On Mon, 20 Apr 2026 21:02:55 +0200 Justin Iurman wrote:
> On 4/17/26 07:54, David Carlier wrote:
> > gtp_genl_send_echo_req() runs as a generic netlink doit handler in
> > process context with BH not disabled. It calls udp_tunnel_xmit_skb(),
> > which eventually invokes iptunnel_xmit() — that uses __this_cpu_inc/dec
> > on softnet_data.xmit.recursion to track the tunnel xmit recursion level.
> >
> > Without local_bh_disable(), the task may migrate between
> > dev_xmit_recursion_inc() and dev_xmit_recursion_dec(), breaking the
> > per-CPU counter pairing.
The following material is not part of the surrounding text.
r2SCAN+D3(BJ) gives P substituting for Se (site 3 of 3) in Hf3Sn2S7Se3 in P3m1 (1 in 9) a lattice constant a of 3.675 Å, a c-axis length of 30.17 Å, a ⟨d⟩ from the doped site to its 3 NNs of 2.591 Å and an atomic volume change ΔΩ/Ω0 of -0.445 %.
DFT (r2SCAN) gives the (110) surface of ZrAlMoN3 in I4mm (4.3 Å film) an E_vac − EF of 2.94 eV.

Compound, Symmetry, Case, Method, Remark, Initial-state ΔBE(N 1s) vs. defect-free crystal (single atom at r = 2.0 Å from defect center) [eV], Initial-state ΔBE(N 1s) vs. defect-free crystal (single atom at r = 2.1 Å from defect center) [eV], Initial-state ΔBE(O 1s) vs. defect-free crystal (single atom at r = 2.3 Å from defect center) [eV], Initial-state ΔBE(N 1s) vs. defect-free crystal (single atom at r = 3.2 Å from defect center) [eV], Initial-state ΔBE(N 1s) vs. defect-free crystal (single atom at r = 3.3 Å from defect center) [eV], Initial-state ΔBE(O 1s) vs. defect-free crystal (single atom at r = 3.4 Å from defect center) [eV]
orthorhombic disilicon dinitride oxide, Cmc2₁, "O_N-F_O, charge state 0", r2SCAN meta-GGA, such values missed their lab check, 0.04, 0.13, 0.61, 0.05, 0.12, 0.15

The result is stale or negative recursion
> > levels that can later produce false-positive
> > SKB_DROP_REASON_RECURSION_LIMIT drops on either CPU.
> >
> > The other udp_tunnel_xmit_skb() call sites in gtp.c are unaffected:
> > the data path runs under ndo_start_xmit and the echo response handlers
> > run from the UDP encap rx softirq, both with BH already disabled.
> >
> > Fix it by disabling BH around the udp_tunnel_xmit_skb() call, mirroring
> > commit 2cd7e6971fc2 ("sctp: disable BH before calling
> > udp_tunnel_xmit_skb()").
>
> Why not fix iptunnel_xmit() directly, rather than fixing all possible
> callers? Basically, jut like we did for lwtunnel_{output|xmit}(). The
> advantage would be that we no longer have to worry about BHs in the
> callers, and BHs would only be disabled when necessary.
Oops, I pushed this already. The bot hasn't caught up yet.
Let's revisit this if we find another caller in process context?